That common concern for teenagers, coupled with Key Club connections—and a joint venture with the (US) Department of State—is what brought Key Leader to Brazil in the first place.
The State Department’s bureau for International Narcotics and Law Enforcement (INL) routinely works with US-based nongovernmental organizations (NGOs) on youth drug prevention initiatives abroad. One of its initiatives abroad has been through the Brazilian organization Teen Christian Leadership (TCL).
“Working with Kiwanis International was a natural fit due to Kiwanis’ lengthy experience in providing US-based leadership training,” says Jim Core, program analyst at the Department of State. Jim was a key to opening the door—financial and logistical—to Key Leader in Brazil.
“The mission of the State Department is to help create a more secure, democratic, and prosperous world. Kiwanis’ (Service Leadership Programs) strengthen communities and countries around the world,” he says.
Jim should know: He is a former Key Clubber (Trustee), Key Club area administrator, and Kiwanian.
“The skills I developed as a Key Club leader helped me succeed in high school and beyond,” he says. “Youth worldwide can apply the Key Leader lessons in personal, organizational, and community development.
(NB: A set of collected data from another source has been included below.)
Simulation summary

## Al2ZnPt in P-3m1
PBEsol results
lattice constant a: 3.970 Å
length of lattice vector c: 5.069 Å
ρ: 7.546 g/cm³
avg. NN distance rNN: 2.532 Å

## SnVS4 in P3m1
PBE+D3(BJ) results
lattice constant a: 3.473 Å
length of lattice vector c: 11.40 Å
ρ: 4.152 g/cm³
avg. NN distance rNN: 2.470 Å

## Hf4N3 in I4/mmm, -0.5% biaxial strain parallel to (001)
r2SCAN results
lattice constant a: 4.493 Å
length of lattice vector c: 9.119 Å
ρ: 13.64 g/cm³
avg. NN distance rNN: 2.221 Å
shortest Hf–neighbor distance in the first coordination shell: 2.187 Å
longest Hf–neighbour distance in the first coordination sphere: 2.280 Å

## InGa3As2Sb2 in Cmm2, +2% biaxial strain in the (001) plane
PBE results
lattice constant a: 8.767 Å
b lattice parameter: 8.809 Å
length of lattice vector c: 5.991 Å
ρ: 5.148 g/cm³
avg. NN distance rNN: 2.615 Å
shortest In–neighbor distance in the first coordination shell: 2.695 Å

## CSi5N8 in I-4, -0.5% axial strain in the [001] direction
PBEsol results
lattice constant a: 6.380 Å
length of lattice vector c: 6.133 Å
ρ: 3.519 g/cm³
avg. NN distance rNN: 1.645 Å
shortest C–neighbor distance in the first coordination shell: 1.530 Å
longest C–neighbour distance in the first coordination sphere: 1.530 Å

## rock-salt CsCl in Fm-3m, -0.5% axial strain in the [111] direction
PBEsol results
lattice constant a: 6.898 Å
ρ: 3.408 g/cm³
avg. NN distance rNN: 3.449 Å
shortest Cs–neighbor distance in the first coordination shell: 3.449 Å
longest Cs–neighbour distance in the first coordination sphere: 3.449 Å
average transverse strain: 0.192 %
observed: unstrained CsCl (halite type, Fm-3m): density 3.23 g/cm³ (high-temperature phase); unstrained CsCl (β (B1), Fm-3m): a = 7.1 Å (above 730 K)

## NbTi2Hf2N5 in R3m, +0.5% biaxial strain parallel to (0001)
PBE results
lattice constant a: 3.131 Å
length of lattice vector c: 37.98 Å
ρ: 9.513 g/cm³
avg. NN distance rNN: 2.195 Å
shortest Hf–neighbor distance in the first coordination shell: 2.211 Å
longest Hf–neighbour distance in the first coordination sphere: 2.258 Å

## InGaSb2 in P3m1, -2% uniaxial strain along [11-20]
PBEsol results
lattice constant a: 4.454 Å
length of lattice vector c: 7.377 Å
ρ: 5.685 g/cm³
avg. NN distance rNN: 2.689 Å
shortest Sb–neighbor distance in the first coordination shell: 2.655 Å
longest Sb–neighbour distance in the first coordination sphere: 2.820 Å

## BiScO3 in R3m
PBEsol results
lattice constant a: 5.809 Å
length of lattice vector c: 7.392 Å
ρ: 6.962 g/cm³
avg. NN distance rNN: 2.046 Å

## SnCu2Ag in Pmn2_1
PBEsol results
lattice constant a: 4.438 Å
b lattice parameter: 5.024 Å
length of lattice vector c: 5.514 Å
ρ: 9.554 g/cm³
avg. NN distance rNN: 2.706 Å
shortest Cu–neighbor distance in the first coordination shell: 2.685 Å

## Co4NbTi in F-43m, +1.2% biaxial strain parallel to (111)
PBEsol results
lattice constant a: 6.645 Å
ρ: 8.527 g/cm³
avg. NN distance rNN: 2.457 Å
shortest Nb–neighbor distance in the first coordination shell: 2.733 Å
longest Nb–neighbour distance in the first coordination sphere: 2.886 Å
(111) out-of-plane strain: -0.760 %

## AgAsO2 in P4mm, under an applied pressure of 1.5 GPa
PBEsol results
lattice constant a: 3.605 Å
ρ: 7.116 g/cm³
avg. NN distance rNN: 2.067 Å
average As-site bond length (4 nearest neighbors): 1.968 Å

“Brazil was a natural starting point for the State/INL relationship with Kiwanis, because of INL’s already established relationship with youth leaders in the drug prevention field there. This is a classic example of how public-private partnerships should work. Kiwanis is a world leader in delivering youth leadership programs.”
Jim adds that the joint effort with Kiwanis is especially beneficial to the State Department because it allowed the State Department to align quickly and cost-effectively with Kiwanis’ “world-class expertise in youth development” and existing Key Leader curriculum that already was delivered and tested in multicultural interfaith environments.
But the relationship is also good for Kiwanis.
“Brazil currently has only one Kiwanis club,” says Key Leader manager Dick Peterson. “So bringing Key Leader to that nation has a two-fold impact: teaching Brazil’s teens about service leadership and introducing more of the nation to Kiwanis.”